The minutes of the FOMC meeting, released Wednesday, said the committee discussed the possible benefits and costs of additional asset purchases. These purchases involve $85 million in monthly bond purchases--$45 million a month of Treasuries and $40 billion in mortgage debt with no limit as to size of purchases and their duration. At its January meeting, the FOMC voted to continue this policy and to keep the targeted Fed funds interest rate near 0% at least as long as unemployment remained more than 6.5% and inflation was projected at no more than 2.5%.
According to the minutes, most committee members commented this policy has eased financial conditions, helped stimulate economic activity, and helped keep inflation closer to the Fed's longer-run goal of 2%.
"However, many participants also expressed some concerns about potential costs and risks arising from further asset purchases," according to the minutes. Several discussed "the possible complications that additional purchases could cause for the eventual withdrawal of policy accommodation, a few mentioned the prospect of inflationary risks, and some noted that further asset purchases could foster market behavior that could undermine financial stability," said the minutes.
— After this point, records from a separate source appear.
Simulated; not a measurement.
{"formula": "Os", "space_group": "P6_3/mmc", "property": "relaxed structure and ground state", "method": {"name": "HSEsol", "program": "dft", "in_general": "The crystal is relaxed with density functional theory in a plane-wave PAW code, using HSEsol, a hybrid of PBEsol with a quarter of exact exchange at short range, with spin. DFT starts from a learned potential's guess (PET-MAD or PET-OMat) where that lies near the starting structure, and from the starting structure too where the guess goes far. A few collinear magnetic orders are tried wherever a moment survives, and the relaxation keeps the starting symmetry unless such an order lowers it. All this is at 0 K, for perfectly ordered crystals, without zero-point energy, spin–orbit coupling, a Hubbard U or long-range dispersion forces. Here r²SCAN relaxes each crystal first and searches its magnetic orders. HSEsol then relaxes it again on a coarser k-mesh, and its energy is corrected to the usual mesh by the change that r²SCAN shows between the two. In HSE06, where we tested it, that leaves an error of about 2 meV per atom in an insulator, and up to 20 in a metal. Where both functionals give a crystal no moments and a gap of over 0.15 eV, and r²SCAN shows that the coarser mesh displaces its structure, that is corrected in the same way.", "caveats": ["HSEsol keeps HSE06's screening length, which HSE06's authors chose partly by its agreement with 13 solids' measured band gaps."]}, "notes": ["HSEsol began from r²SCAN's result, and ran on a coarser k-mesh. Its energy is corrected to the usual mesh by the change that r²SCAN shows between the two, which in a metal leaves it uncertain by 5 to 20 meV per atom."], "structure": {"cell": {"a": 2.714, "c": 4.264}, "sites": [["Os", "2c", "1/3", "2/3", 0.25]], "relaxed_in": "HSEsol", "starting_structure": "a measured one from the Crystallography Open Database", "before_relaxation": {"space_group": "P6_3/mmc", "cell": {"a": 2.734, "c": 4.32}, "sites": [["Os", "2c", "1/3", "2/3", 0.25]]}}, "values": {"volume_Å3_per_atom": 13.6, "density_g_per_cm3": 23.23, "formation_energy_eV_per_atom": 0.0, "band_gap_eV": 0.0, "magnetic_order": "none"}, "measured": ["Measured at an unlisted temperature: a = 2.734 Å and c = 4.320 Å (Zapiski Vserossijskogo Mineralogicheskogo Obshchestva 127, 41, 1998; COD 9017843). The relaxed volume is 2.7% smaller."], "notes_on_the_results": {"notes": ["Relaxed Os: space group P6_3/mmc, 2 atoms in the primitive cell, 13.60 Å³ per atom, 23.23 g/cm³", "Neighbours: Os has 12 Os (6 at 2.65 and 6 at 2.71 Å) [anticuboctahedron].", "Formation energy: 0.000 eV per atom, from hcp Os (space group P6_3/mmc).", "Magnetism: no moments. No lower state with moments came from a search in r²SCAN, or from a start with high spins in HSEsol.", "r²SCAN had relaxed the crystal to 14.01 Å³ per atom.", "Band gap (HSEsol): none, so it is a metal."]}, "run_times": {"this_calculation": ["r²SCAN single point, 5 runs (2 atoms): from 2 s (1,764 k-points) to 16 s (2,250 k-points, spin-polarised, light settings) on 4 vCPUs (Intel Xeon), summing to 34 s.", "r²SCAN relaxation, 2 runs (2 atoms, 4 steps): 20 s (3,888 k-points) and 33 s (8,640 k-points) on 4 vCPUs (Intel Xeon).", "HSEsol single point, 3 runs (2 atoms, 1,764 k-points): from 31 s to 91 s (spin-polarised) on 16 vCPUs (AMD EPYC), summing to 2.9 min.", "HSEsol relaxation (2 atoms, 1,764 k-points, 5 steps): 4.1 min on 16 vCPUs (Intel Xeon).", "Together these used 2.0 vCPU-hours."]}}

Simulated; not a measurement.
{"formula": "Mg4Pt2GaAl", "space_group": "P-6m2", "property": "orbital make-up of the electronic states", "method": {"name": "r²SCAN, with Löwdin's projections of the states", "program": "our DFT code", "known_error": "In our tests on 61 crystals, our DFT code and VASP agreed within 0.05 eV on a centre and 1 point on a share nine times in ten, but another choice of orbitals often changes a share by 10 to 60% of itself, and typically moves a centre by 0.1 eV, or by 0.3 for an early metal's d and 0.7 for a metal's p."}, "notes": ["Our DFT code projects the states on free atoms' orbitals, made orthogonal by Löwdin's method, and our own script averages over energy, so counts and shares are approximate.", "A shell's centre is the mean energy of the middle 80% of its filled states, over all its element's atoms, and its marks are the means around their 10% and 90% points. Its count includes its share of the bonds, so a formally empty shell has one too.", "Energies are from the Fermi level, and states are counted down to −12 eV, or −17 for Ga 4s, Ga 4p and Al 3p. A shell may have gaps between its marks, so its centre is a mean and needn't be a level. Weight in a distant band can pull a mark far out, and the centre too.", "Densities of states are of both spins, and are converged to about 5%, except beside narrow peaks and in dips. Those at the Fermi level are averaged over about 0.1 eV, so beside a steep edge they take in its tail.", "The rest of the states lies in shells that aren't named, such as most elements' outer s, or in no orbital, as between the atoms. Most metals' empty p shells aren't projected on, so their neighbours' counts and shares take in part of that weight.", "These states are calculated without spin–orbit coupling, which would split Pt 5d."], "structure": {"cell": {"a": 4.354, "c": 8.624}, "sites": [["Mg", "2g", 0, 0, 0.332], ["Mg", "2h", "1/3", "2/3", 0.1676], ["Pt", "1a", 0, 0, 0], ["Pt", "1d", "1/3", "2/3", 0.5], ["Ga", "1e", "2/3", "1/3", 0], ["Al", "1f", "2/3", "1/3", 0.5]], "relaxed_in": "r²SCAN", "starting_structure": "a calculated one from the Open Quantum Materials Database"}, "values": {"filled_shells": {"Pt 5d": {"electrons_per_atom": 9.2, "centre_eV": -3.8, "lower_mark_eV": -4.9, "upper_mark_eV": -2.5}, "Ga 4s": {"electrons_per_atom": 1.5, "centre_eV": -6.68, "lower_mark_eV": -8.9, "upper_mark_eV": -1.7}, "Ga 4p": {"electrons_per_atom": 3.0, "centre_eV": -3.05, "lower_mark_eV": -5.9, "upper_mark_eV": -0.4}, "Al 3p": {"electrons_per_atom": 2.9, "centre_eV": -2.97, "lower_mark_eV": -6.0, "upper_mark_eV": -0.4}}, "states_at_the_fermi_level_per_eV_per_atom": 0.27, "mean_states_per_eV_per_atom_in_ranges_from_the_fermi_level": {"−1.5 to 0 eV": 0.39, "−0.3 to 0 eV": 0.35, "0 to 0.3 eV": 0.21, "0 to 1.5 eV": 0.17}, "shares_at_the_fermi_level_percent": {"Al 3p": 26, "Ga 4p": 25, "Pt 5d": 12, "Ga 4s": 2, "the rest": 35}, "states_at_the_fermi_level_per_eV_per_atom_of_its_element": {"Pt 5d": 0.13, "Ga 4s": 0.049, "Ga 4p": 0.53, "Al 3p": 0.55}}, "ground_state": {"method": "r²SCAN", "program": "our DFT code", "energy_above_hull_meV_per_atom": 0, "magnetic_order": "none"}, "notes_on_the_results": {"notes": ["Within 1.5 eV of the Fermi level the density of states, per eV and atom and averaged over about 0.1 eV, is highest (0.52) at −0.50 eV. It stays above half of that from −2.23 to +0.08 eV, which reaches beyond those 1.5 eV. Within 1.5 eV of the Fermi level it is lowest (0.15) at +0.85 eV."]}, "run_times": {"this_property": ["Our DFT code, r²SCAN single point with density of states (8 atoms, 400 k-points, 2,312-point k-mesh for the density of states): 47 s on 4 vCPUs (AMD EPYC)."]}}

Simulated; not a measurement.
{"series": "H that leaves one passivated site, to end in a back bond (at H134, a dangling bond on Si, backed by two O and one Si) in a stack of SiO₂ on Si(001) (model 2), by the charge", "what_changes": "the charge", "about": "These values are gathered from the members' own records, and the series may have further members that aren't given here. A pair of members is compared in the methods that have both. The methods disagree on it if two put it in opposite orders, each by more than any stated margin, and it's otherwise too close to tell if one is within that margin. Signs are counted likewise. A percentage is null where the mean size is within the margin. Agreement between methods doesn't show that they're right.", "quantities": [{"quantity": "the top's height over the separated reactants, with the site neutral, any molecule in the gas and any carrier at the band edge of Si, in eV", "methods_and_checks": [{"for": ["−1"], "about": "Plane-wave PAW DFT, with waves that fade out about a cutoff of 510 eV and end at 561, the one k-point (¼, ¼, ¼) and 0.01 eV of Gaussian smearing. A learned potential proposed each route, and r²SCAN and HSE06 each relaxed its ends and its elastic band. The other hybrids are single points on HSE06's path, and the other functionals on r²SCAN's. Each member has its own lowest route, so the partner atoms can differ, as well as what the series changes. A route has a start and an end. Each is this route's own local minimum, with the reactants or the products side by side, and their lowest form can lie well under it. Against 10 measured activation energies of H₂'s reaction with dangling bonds and of the H's loss, with zero-point terms, HSE06 was 0.35 eV off on average (16% of their size). That missed our marks, but beat predicting no change between like cases. The others' mean misses were: HISS 0.36 eV (17%), r²SCAN 0.39 eV (18%). At the Si and Ge of a channel, its barriers counted from H₂ in the gas were on average 0.33 eV too low (21%), and its energies to free an H atom 0.48 eV too high (18%). Those are all in Si, SiGe, SiC or SiO₂, and no other material's, passivant's or step's energy was checked. For SiO₂ on Si(001) (model 2), the HSE06 barrier for holes from Si into amorphous SiO₂, as a mean over its interfaces, is 0.73 eV (16%) under the median of 4 laboratories' measurements. For SiO₂ on Si(001) (model 2), the HSE06 barrier for electrons from the valence edge of Si into amorphous SiO₂, as a mean over its interfaces, is 0.51 eV (12%) under the median of 2 laboratories' measurements. "}, {"for": ["no added charge"], "about": "Plane-wave PAW DFT, with waves that fade out about a cutoff of 510 eV and end at 561, the one k-point (¼, ¼, ¼) and 0.01 eV of Gaussian smearing. A learned potential proposed each route, and r²SCAN and HSE06 each relaxed its ends and its elastic band. The other hybrids are single points on HSE06's path, and the other functionals on r²SCAN's. Each member has its own lowest route, so the partner atoms can differ, as well as what the series changes. A route has a start and an end. Each is this route's own local minimum, with the reactants or the products side by side, and their lowest form can lie well under it. Against 10 measured activation energies of H₂'s reaction with dangling bonds and of the H's loss, with zero-point terms, HSE06 was 0.35 eV off on average (16% of their size). That missed our marks, but beat predicting no change between like cases. The others' mean misses were: HISS 0.36 eV (17%), r²SCAN 0.39 eV (18%). At the Si and Ge of a channel, its barriers counted from H₂ in the gas were on average 0.33 eV too low (21%), and its energies to free an H atom 0.48 eV too high (18%). Those are all in Si, SiGe, SiC or SiO₂, and no other material's, passivant's or step's energy was checked."}], "members": [{"member": "−1", "note": "It breaks Si126–Si133 and Si133–H258. It forms Si126–H258. In HSE06 and r²SCAN H258 ends on Si126 alone, and not midway in a bond.", "HSE06": 2.62, "HISS": 2.78, "r²SCAN": 2.54}, {"member": "no added charge", "note": "It breaks Si126–Si133 and Si133–H258. It forms Si126–H258. In HSE06 and r²SCAN H258 ends on Si126 alone, and not midway in a bond.", "HSE06": 2.52, "HISS": 2.69, "r²SCAN": 2.43, "RPBE": 2.38}], "agreement": {"margin": 0.05, "all methods": {"on_each_member's_sign": {"agree": 2, "disagree": 0}, "on_each_pair's_order": {"agree": 1, "disagree": 0}}, "HISS against HSE06": {"on_each_member's_sign": {"agree": 2, "disagree": 0}, "on_each_pair's_order": {"agree": 1, "disagree": 0}, "mean_difference": 0.165, "mean_absolute_difference_as_percent_of_the_mean_size": 6.4, "mean_absolute_difference_in_changes_between_members_as_percent_of_their_mean_size": 10.0}, "r²SCAN against HSE06": {"on_each_member's_sign": {"agree": 2, "disagree": 0}, "on_each_pair's_order": {"agree": 1, "disagree": 0}, "mean_difference": -0.085, "mean_absolute_difference_as_percent_of_the_mean_size": 3.3, "mean_absolute_difference_in_changes_between_members_as_percent_of_their_mean_size": 10.0}}}]}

"Several participants noted that a very large portfolio of long-duration assets would, under certain circumstances, expose the Federal Reserve to significant capital losses when these holdings were unwound, but others pointed to offsetting factors and one noted that losses would not impede the effective operation of monetary policy," the minutes continued.
"A few" committee members also raised concerns about potential effects of further asset purchases on the functioning of certain financial markets, although others noted little evidence to date of such effects. The committee asked Fed staff for additional analysis ahead of future meetings.
Also of note: Several emphasized the FOMC "should be prepared to vary the pace of asset purchases, either in response to changes in the economic outlook or as its evaluation of the efficacy and costs of such purchases evolved." The minutes indicated that "a number of participants said the ongoing evaluation of the efficacy, costs, and risks of asset purchases might well lead the committee to taper or end its purchases before it judged that a substantial improvement in the outlook for the labor market had occurred."
A few committee members warned that in the past when policymakers had prematurely removed accommodation, there were "adverse effects" on economic growth, employment and price stability.
The committee also discussed the economic thresholds in its forward guidance on the path of the federal funds rate and noted that financial markets had adapted to the Fed's shift from data-based communication to guidance based on economic thresholds. A couple of committee members expressed that the policy tool would be more effective in the FOMC could communicate a consensus expectation for the fed funds path after a threshold was crossed.